Where the records below show a line containing "cubic Li-Y-Cu compound", start copying; end with the line containing "r2SCAN+rVV10 gives a-Zn0.72Ge0.28O1.28", and copy it too.

[Stored data]

※ ※ ※

Simulation summary

Compound  Symmetry  Case  expt.  Method  Remark  Result
monoclinic Mg4SnSiO8  P2/m  -  -  DFT-PBE  -  E_form -2.39 eV/atom
zinc telluride ZnTe  -  +2% isotropic strain within the (111) plane  unstrained ZnTe (F-43m): volume = 28.08 Å³/atom (diffraction)  PET-OMat-S+D3(BJ) (machine-learned potential)  -  volume per atom 28.9 A^3/atom
monoclinic PtNiGeSi  Pm  -  -  r2SCAN+rVV10  doubtful: it includes the strain energy of another functional's geometry  E_form -0.50 eV/atom
cubic Au-Sn compound AuSn3  Pm-3m  -  -  PBEsol+D3  without LO-TO splitting  highest Γ-point phonon frequency 125 cm-1
FeSn2  Fmmm  +2% uniaxial strain along [001], other dimensions held  unstrained FeSn2 (tetragonal, I4/mcm): ordered moment = 1.6 μB (for Fe, neutron diffraction)  DFT-PBE  -  density of states N(E) averaged over approximately E_F ± 0.4 eV 0.592 states/eV per atom; largest atomic spin magnetic moment 1.938 μ_B; total energy per atom referenced to zero strain 4.122 meV atom⁻¹; uniaxial normal stress (compression negative) 3.305 GPa
cubic Li-Y-Cu compound LiYCu4  F-43m  -2.25% uniaxial strain parallel to [110]  -  DFT (LDA)  -  density of states N(E) averaged over approximately E_F ± 0.2 eV 0.558 states/eV per atom; total energy per atom referenced to zero strain 2.486 meV atom⁻¹; uniaxial normal stress (compression negative) -2.873 GPa
WReS2Se2  P-6m2  at 6 GPa  -  optB88-vdW  -  volume per atom 18.1 A^3/atom
CsCl-type TlI  Pm-3m  -  -  DFT-r2SCAN  -  directionally averaged hole effective mass (harmonic mean) 0.584 m_e
trigonal lead zinc selenide Pb2ZnSe3  P-3m1  -  -  DFT (LDA)  -  Hill-averaged shear modulus G_H 21.58 GPa; Young's modulus E in the Hill approximation 58.43 GPa; second-order elastic constant C11 86.94 GPa; second-order elastic constant C12 57.65 GPa; second-order elastic constant C13 53.07 GPa; second-order elastic constant C33 98.70 GPa
cubic perovskite SrZrO3  -  input symmetry: Pmmm, pressure: 5 GPa  SrZrO3 (Pnma) at ambient pressure: volume = 13.79 Å³/atom (diffraction)  DFT-PBE  -  volume per atom 14.0 A^3/atom
cubic Mg-Lu-Ta compound MgLu2Ta  Fm-3m  -  -  MACE-MPA-0 (machine-learned potential)  -  volume per atom 24.1 A^3/atom
hexagonal close-packed Pd  -  -  -  DFT-r2SCAN  -  density of states N(E) averaged over approximately E_F ± 0.2 eV 2.256 states/eV per atom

Calculated properties

1. Sc3RhInAl2Ge2 (Amm2): r2SCAN occupation n_4p per Ge atom 3.2, DOS-weighted average of E − EF over occupied Ge 4p states -3.45 eV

Simulation summary

r2SCAN+rVV10 gives a-Zn0.72Ge0.28O1.28 (remark: a learned potential made the glass) a phonon heat capacity C_v(500 K) in the harmonic approximation of 0.580 J/g·K and a phonon heat capacity C_v(600 K) in the harmonic approximation of 0.598 J/g·K.
r2SCAN+rVV10 predicts that a-Ti0.61Hf0.31Pb0.08O1.92 (remark: a learned potential made the glass) has a phonon heat capacity C_v(500 K) in the harmonic approximation of 0.489 J/g·K and a phonon heat capacity C_v(600 K) in the harmonic approximation of 0.506 J/g·K.
r2SCAN+rVV10 predicts that amorphous boron-carbon-hydrogen (25 at.% B, 61 at.% C and 14 at.% H, density 2.478 g/cm³) (remark: a learned potential made the glass) has a phonon heat capacity C_v(500 K) in the harmonic approximation of 1.49 J/g·K and a phonon heat capacity C_v(600 K) in the harmonic approximation of 1.68 J/g·K.
r2SCAN+rVV10 predicts that amorphous aluminum lanthanum magnesium oxynitride (La/(Al+La+Mg) = 0.33, Mg/(Al+La+Mg) = 0.07, N/(N+O) = 0.21) (remark: a learned potential made the glass) has a phonon heat capacity C_v(100 K) in the harmonic approximation of 0.189 J/g·K, a phonon heat capacity C_v(150 K) in the harmonic approximation of 0.291 J/g·K, a phonon heat capacity C_v(200 K) in the harmonic approximation of 0.375 J/g·K, a phonon heat capacity C_v(250 K) in the harmonic approximation of 0.441 J/g·K, a phonon heat capacity C_v(300 K) in the harmonic approximation of 0.491 J/g·K and a phonon heat capacity C_v(400 K) in the harmonic approximation of 0.558 J/g·K.
r2SCAN+rVV10 gives amorphous lanthanum zirconium oxynitride (Zr/(La+Zr) = 0.5, N/(N+O) = 0.3) (remark: a learned potential made the glass) a phonon heat capacity C_v(500 K) in the harmonic approximation of 0.417 J/g·K and a phonon heat capacity C_v(600 K) in the harmonic approximation of 0.428 J/g·K.
r2SCAN+rVV10 predicts that amorphous (Al2O3)0.64(P2O5)0.25(B2O3)0.11 (remark: a learned potential made the glass) has a phonon heat capacity C_v(100 K) in the harmonic approximation of 0.251 J/g·K, a phonon heat capacity C_v(150 K) in the harmonic approximation of 0.412 J/g·K, a phonon heat capacity C_v(200 K) in the harmonic approximation of 0.553 J/g·K, a phonon heat capacity C_v(250 K) in the harmonic approximation of 0.671 J/g·K, a phonon heat capacity C_v(300 K) in the harmonic approximation of 0.768 J/g·K and a phonon heat capacity C_v(400 K) in the harmonic approximation of 0.911 J/g·K.
r2SCAN+rVV10 gives amorphous aluminum silicon zirconium boron oxynitride (Si/(Al+Si+Zr+B) = 0.38, Zr/(Al+Si+Zr+B) = 0.1, B/(Al+Si+Zr+B) = 0.09, N/(N+O) = 0.16) (remark: a learned potential made the glass) a phonon heat capacity C_v(500 K) in the harmonic approximation of 0.909 J/g·K and a phonon heat capacity C_v(600 K) in the harmonic approximation of 0.965 J/g·K.
r2SCAN+rVV10 predicts that a-Si0.74Zr0.16B0.1O1.95 (remark: a learned potential made the glass) has a phonon heat capacity C_v(500 K) in the harmonic approximation of 0.860 J/g·K and a phonon heat capacity C_v(600 K) in the harmonic approximation of 0.915 J/g·K.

DFT results

Task: estimate the r2SCAN+rVV10 result for a surface Zn atom (bonded to 3 O, and to Xe of the adsorbate; 1.9 Å below the adsorbate-free surface's top heavy atom) beside reacted XeF2 (split into Xe (on Zn) and 2 × F (on Ga)) on bare amorphous InGaZnO4 (coverage 0.86 per nm²) (remark: one small patch, and a learned potential made the glass; other products may be lower).
Answer: shortest bond length Zn-O 1.91 Å, longest bond length Zn-O 1.95 Å and bond length Zn-Xe (to the adsorbate) 3.02 Å

Task: estimate the r2SCAN+rVV10 result for a surface Zn atom (bonded to 5 O; 1.2 Å below the adsorbate-free surface's top heavy atom; one of 2 alike) beside reacted EtSH (split into C2H5S (on Zn) and H (on O)) on (0001)-oriented wurtzite-phase ZnO, surface-hydroxylated to 5.6 bridging OH groups/nm² (coverage = 0.92/nm2) (remark: the slab has an unscreened polarization field; other products may be lower).
Answer: shortest bond length Zn-O 1.99 Å and longest bond length Zn-O 2.18 Å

r²SCAN with HSE06 band edges run on CsRb2CdH5 in I4/mcm, no. 140, Cr replacing Cd, equilibrated with the crystal's decomposition phases finished: ΔEf(q = +2) with the Fermi energy at the VBM = 1.61 eV, ΔEf(q = +1) with the Fermi energy at the VBM = 0.80 eV, ΔEf(q = 0) with the Fermi energy at the VBM = 1.26 eV, ΔEf(q = -1) with the Fermi energy at the VBM = 3.75 eV
r2SCAN meta-GGA run on Co4SnSb12 in Im-3, (100) surface, ending in 2 Sb over 2 Sb and 4 Co finished: work function φ = 4.63 eV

Task: estimate the r²SCAN+rVV10 result for K2Br (P63/mmc) (orbitals: Br K).
Answer: ratio of Br s PDOS to total DOS at E_F (freestanding layer) 2 %, Br p contribution to the monolayer DOS at the Fermi level 5 % and ratio of K s PDOS to total DOS at E_F (freestanding layer) 80 %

※ ※ ※

Answer space:
cubic Li-Y-Cu compound LiYCu4  F-43m  -2.25% uniaxial strain parallel to [110]  -  DFT (LDA)  -  density of states N(E) averaged over approximately E_F ± 0.2 eV 0.558 states/eV per atom; total energy per atom referenced to zero strain 2.486 meV atom⁻¹; uniaxial normal stress (compression negative) -2.873 GPa
WReS2Se2  P-6m2  at 6 GPa  -  optB88-vdW  -  volume per atom 18.1 A^3/atom
CsCl-type TlI  Pm-3m  -  -  DFT-r2SCAN  -  directionally averaged hole effective mass (harmonic mean) 0.584 m_e
trigonal lead zinc selenide Pb2ZnSe3  P-3m1  -  -  DFT (LDA)  -  Hill-averaged shear modulus G_H 21.58 GPa; Young's modulus E in the Hill approximation 58.43 GPa; second-order elastic constant C11 86.94 GPa; second-order elastic constant C12 57.65 GPa; second-order elastic constant C13 53.07 GPa; second-order elastic constant C33 98.70 GPa
cubic perovskite SrZrO3  -  input symmetry: Pmmm, pressure: 5 GPa  SrZrO3 (Pnma) at ambient pressure: volume = 13.79 Å³/atom (diffraction)  DFT-PBE  -  volume per atom 14.0 A^3/atom
cubic Mg-Lu-Ta compound MgLu2Ta  Fm-3m  -  -  MACE-MPA-0 (machine-learned potential)  -  volume per atom 24.1 A^3/atom
hexagonal close-packed Pd  -  -  -  DFT-r2SCAN  -  density of states N(E) averaged over approximately E_F ± 0.2 eV 2.256 states/eV per atom

Calculated properties

1. Sc3RhInAl2Ge2 (Amm2): r2SCAN occupation n_4p per Ge atom 3.2, DOS-weighted average of E − EF over occupied Ge 4p states -3.45 eV

Simulation summary

r2SCAN+rVV10 gives a-Zn0.72Ge0.28O1.28 (remark: a learned potential made the glass) a phonon heat capacity C_v(500 K) in the harmonic approximation of 0.580 J/g·K and a phonon heat capacity C_v(600 K) in the harmonic approximation of 0.598 J/g·K.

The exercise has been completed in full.